- What is expected
Would you pull out every line of the material that contains the string "equals"?

- Supplied records
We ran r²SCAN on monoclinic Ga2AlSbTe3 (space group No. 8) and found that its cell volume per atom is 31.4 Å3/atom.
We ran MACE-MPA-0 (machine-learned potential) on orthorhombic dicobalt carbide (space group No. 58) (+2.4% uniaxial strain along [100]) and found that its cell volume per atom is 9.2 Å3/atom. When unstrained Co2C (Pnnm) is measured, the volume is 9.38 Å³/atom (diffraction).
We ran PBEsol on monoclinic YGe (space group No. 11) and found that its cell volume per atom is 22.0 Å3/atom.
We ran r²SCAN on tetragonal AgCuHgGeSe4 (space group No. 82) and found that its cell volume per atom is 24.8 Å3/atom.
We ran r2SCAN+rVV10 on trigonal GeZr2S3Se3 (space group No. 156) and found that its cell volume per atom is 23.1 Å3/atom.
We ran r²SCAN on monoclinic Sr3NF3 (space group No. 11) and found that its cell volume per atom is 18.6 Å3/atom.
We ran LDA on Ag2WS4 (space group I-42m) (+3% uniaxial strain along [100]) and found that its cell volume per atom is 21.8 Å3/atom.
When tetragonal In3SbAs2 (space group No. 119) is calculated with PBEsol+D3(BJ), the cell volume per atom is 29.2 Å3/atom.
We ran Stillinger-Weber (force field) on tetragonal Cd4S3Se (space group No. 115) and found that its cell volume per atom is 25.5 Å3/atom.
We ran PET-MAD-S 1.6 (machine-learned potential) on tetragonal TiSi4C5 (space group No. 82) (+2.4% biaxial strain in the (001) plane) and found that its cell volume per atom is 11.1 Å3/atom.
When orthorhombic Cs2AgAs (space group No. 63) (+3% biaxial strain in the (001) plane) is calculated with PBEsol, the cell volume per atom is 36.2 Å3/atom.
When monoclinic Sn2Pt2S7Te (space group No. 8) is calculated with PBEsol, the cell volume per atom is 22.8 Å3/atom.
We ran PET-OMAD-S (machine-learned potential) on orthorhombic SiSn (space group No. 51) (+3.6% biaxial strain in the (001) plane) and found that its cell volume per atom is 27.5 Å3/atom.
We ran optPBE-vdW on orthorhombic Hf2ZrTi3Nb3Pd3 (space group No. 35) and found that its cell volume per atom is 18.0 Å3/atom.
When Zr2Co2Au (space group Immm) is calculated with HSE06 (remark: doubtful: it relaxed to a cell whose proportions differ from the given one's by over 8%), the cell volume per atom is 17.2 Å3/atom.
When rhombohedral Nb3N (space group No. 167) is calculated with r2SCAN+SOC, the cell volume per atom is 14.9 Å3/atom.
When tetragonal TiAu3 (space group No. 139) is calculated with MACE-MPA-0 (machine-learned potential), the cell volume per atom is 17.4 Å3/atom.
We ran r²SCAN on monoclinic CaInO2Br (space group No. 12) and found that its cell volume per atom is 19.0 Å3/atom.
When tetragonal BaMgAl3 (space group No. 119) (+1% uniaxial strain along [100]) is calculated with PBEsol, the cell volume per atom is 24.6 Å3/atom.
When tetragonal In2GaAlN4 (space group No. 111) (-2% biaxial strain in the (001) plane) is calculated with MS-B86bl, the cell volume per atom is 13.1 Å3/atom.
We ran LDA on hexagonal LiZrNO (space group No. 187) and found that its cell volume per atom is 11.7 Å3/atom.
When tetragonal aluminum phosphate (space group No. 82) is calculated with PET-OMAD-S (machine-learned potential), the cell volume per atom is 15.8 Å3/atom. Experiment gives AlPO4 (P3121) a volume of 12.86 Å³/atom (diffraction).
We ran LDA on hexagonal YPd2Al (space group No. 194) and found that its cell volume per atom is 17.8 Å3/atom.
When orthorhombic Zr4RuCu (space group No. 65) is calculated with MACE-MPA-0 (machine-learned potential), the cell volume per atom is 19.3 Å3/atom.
* * *
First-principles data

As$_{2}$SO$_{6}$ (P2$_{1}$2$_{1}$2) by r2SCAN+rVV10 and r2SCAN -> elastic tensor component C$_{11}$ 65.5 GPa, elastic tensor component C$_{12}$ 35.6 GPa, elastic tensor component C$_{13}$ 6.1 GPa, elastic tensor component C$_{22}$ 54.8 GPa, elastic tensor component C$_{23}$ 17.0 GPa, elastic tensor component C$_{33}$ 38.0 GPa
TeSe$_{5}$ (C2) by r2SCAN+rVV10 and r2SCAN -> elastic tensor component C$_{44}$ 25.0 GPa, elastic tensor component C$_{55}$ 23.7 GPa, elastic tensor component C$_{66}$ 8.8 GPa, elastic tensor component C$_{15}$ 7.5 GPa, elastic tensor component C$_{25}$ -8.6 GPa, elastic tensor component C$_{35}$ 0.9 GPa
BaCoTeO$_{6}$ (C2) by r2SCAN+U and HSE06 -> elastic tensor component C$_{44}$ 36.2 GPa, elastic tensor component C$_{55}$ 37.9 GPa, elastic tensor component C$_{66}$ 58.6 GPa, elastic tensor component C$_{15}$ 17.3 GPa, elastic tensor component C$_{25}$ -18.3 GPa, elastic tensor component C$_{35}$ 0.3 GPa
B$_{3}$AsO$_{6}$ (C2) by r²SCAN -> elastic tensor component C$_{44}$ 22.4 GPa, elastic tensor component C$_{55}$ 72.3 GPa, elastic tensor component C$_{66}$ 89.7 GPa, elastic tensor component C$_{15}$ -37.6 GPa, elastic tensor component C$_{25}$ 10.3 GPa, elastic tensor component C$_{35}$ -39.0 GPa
--
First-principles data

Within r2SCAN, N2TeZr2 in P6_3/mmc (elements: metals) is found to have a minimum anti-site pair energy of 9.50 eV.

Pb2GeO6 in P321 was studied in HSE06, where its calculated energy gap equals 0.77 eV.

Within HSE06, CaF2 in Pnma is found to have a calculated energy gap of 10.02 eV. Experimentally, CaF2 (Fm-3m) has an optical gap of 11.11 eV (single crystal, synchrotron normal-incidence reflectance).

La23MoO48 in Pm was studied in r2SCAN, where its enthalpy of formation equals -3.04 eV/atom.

- Output of the task
Pb2GeO6 in P321 was studied in HSE06, where its calculated energy gap equals 0.77 eV.
La23MoO48 in Pm was studied in r2SCAN, where its enthalpy of formation equals -3.04 eV/atom.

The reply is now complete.